Exercise instructions
From the entries that follow, report every line in which "rhombohedral" occurs.

Saved entries
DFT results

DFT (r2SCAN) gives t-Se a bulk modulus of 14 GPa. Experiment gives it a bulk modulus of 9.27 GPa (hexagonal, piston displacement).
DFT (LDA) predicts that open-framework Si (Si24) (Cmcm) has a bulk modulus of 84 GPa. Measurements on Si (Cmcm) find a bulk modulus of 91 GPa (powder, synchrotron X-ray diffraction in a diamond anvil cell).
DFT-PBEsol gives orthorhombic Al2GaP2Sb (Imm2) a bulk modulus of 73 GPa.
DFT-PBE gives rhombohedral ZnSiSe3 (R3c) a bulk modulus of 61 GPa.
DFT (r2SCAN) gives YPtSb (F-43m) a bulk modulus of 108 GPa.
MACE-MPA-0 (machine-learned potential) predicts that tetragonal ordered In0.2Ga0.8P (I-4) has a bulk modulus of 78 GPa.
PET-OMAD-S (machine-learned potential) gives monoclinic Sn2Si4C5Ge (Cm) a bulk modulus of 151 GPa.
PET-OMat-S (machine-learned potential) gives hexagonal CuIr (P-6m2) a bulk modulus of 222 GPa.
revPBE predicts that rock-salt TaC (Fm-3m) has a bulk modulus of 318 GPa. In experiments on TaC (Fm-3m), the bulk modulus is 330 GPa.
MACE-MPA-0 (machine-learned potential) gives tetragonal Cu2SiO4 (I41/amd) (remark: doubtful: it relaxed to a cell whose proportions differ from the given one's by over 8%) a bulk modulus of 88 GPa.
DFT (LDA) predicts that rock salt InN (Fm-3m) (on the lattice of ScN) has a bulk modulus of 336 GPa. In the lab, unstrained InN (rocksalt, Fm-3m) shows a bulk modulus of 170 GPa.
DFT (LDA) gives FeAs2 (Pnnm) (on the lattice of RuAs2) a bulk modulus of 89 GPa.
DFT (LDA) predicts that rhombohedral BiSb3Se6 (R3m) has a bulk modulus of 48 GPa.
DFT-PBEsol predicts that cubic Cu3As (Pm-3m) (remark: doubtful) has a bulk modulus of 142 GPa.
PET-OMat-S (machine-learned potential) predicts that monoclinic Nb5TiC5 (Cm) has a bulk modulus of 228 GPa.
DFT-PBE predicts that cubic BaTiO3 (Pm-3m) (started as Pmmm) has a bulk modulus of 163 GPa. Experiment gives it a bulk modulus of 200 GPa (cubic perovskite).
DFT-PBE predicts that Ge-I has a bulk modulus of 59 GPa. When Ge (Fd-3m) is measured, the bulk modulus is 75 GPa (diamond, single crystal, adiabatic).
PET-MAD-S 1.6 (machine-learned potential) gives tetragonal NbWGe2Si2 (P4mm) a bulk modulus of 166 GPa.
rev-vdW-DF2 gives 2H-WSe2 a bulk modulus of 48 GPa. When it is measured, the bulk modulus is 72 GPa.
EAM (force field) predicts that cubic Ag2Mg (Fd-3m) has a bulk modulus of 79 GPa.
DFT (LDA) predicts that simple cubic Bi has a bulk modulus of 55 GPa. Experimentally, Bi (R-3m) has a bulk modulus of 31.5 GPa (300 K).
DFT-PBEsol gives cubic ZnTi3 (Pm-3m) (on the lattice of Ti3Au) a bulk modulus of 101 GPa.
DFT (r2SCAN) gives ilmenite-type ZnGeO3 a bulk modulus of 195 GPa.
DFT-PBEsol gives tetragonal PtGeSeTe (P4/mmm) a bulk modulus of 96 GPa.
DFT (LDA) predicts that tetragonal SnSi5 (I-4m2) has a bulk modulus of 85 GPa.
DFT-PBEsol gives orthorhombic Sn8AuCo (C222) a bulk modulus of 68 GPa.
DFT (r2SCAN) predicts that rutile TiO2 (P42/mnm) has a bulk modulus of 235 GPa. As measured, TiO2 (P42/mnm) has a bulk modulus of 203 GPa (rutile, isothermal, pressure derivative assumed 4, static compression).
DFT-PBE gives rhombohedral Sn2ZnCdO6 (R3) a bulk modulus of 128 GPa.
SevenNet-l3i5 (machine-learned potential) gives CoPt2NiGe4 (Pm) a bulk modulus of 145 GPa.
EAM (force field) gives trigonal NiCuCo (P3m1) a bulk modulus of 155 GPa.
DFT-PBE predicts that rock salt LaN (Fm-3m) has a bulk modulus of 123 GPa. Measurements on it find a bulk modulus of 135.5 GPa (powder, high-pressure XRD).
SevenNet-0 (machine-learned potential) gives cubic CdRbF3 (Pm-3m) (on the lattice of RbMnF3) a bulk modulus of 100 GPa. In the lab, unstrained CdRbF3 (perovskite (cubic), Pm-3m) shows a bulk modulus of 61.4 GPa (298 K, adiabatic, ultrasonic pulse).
* * *
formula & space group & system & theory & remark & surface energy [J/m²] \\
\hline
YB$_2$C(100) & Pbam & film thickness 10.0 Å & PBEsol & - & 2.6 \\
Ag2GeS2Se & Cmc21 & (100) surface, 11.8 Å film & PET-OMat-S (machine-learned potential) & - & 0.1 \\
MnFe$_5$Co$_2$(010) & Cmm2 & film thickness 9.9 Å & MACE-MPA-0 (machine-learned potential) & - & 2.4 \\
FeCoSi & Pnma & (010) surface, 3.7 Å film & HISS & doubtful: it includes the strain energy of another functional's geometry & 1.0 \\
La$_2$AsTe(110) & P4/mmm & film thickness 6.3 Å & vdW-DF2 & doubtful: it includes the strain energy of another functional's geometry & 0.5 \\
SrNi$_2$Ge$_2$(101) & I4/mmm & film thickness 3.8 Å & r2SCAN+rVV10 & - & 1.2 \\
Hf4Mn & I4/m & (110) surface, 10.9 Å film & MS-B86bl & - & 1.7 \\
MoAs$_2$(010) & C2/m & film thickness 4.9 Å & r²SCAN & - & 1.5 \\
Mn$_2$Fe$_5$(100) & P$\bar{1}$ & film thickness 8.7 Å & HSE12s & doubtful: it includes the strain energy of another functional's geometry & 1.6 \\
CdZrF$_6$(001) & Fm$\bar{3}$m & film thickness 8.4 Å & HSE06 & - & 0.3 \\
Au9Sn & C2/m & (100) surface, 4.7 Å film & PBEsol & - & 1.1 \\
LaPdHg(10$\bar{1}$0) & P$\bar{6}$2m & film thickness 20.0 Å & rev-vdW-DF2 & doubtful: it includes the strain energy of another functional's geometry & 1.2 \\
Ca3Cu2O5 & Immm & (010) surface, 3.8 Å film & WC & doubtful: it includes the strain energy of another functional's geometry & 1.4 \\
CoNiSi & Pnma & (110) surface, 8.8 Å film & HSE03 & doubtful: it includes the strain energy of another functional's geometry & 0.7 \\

Result of this exercise
DFT-PBE gives rhombohedral ZnSiSe3 (R3c) a bulk modulus of 61 GPa.
DFT (LDA) predicts that rhombohedral BiSb3Se6 (R3m) has a bulk modulus of 48 GPa.
DFT-PBE gives rhombohedral Sn2ZnCdO6 (R3) a bulk modulus of 128 GPa.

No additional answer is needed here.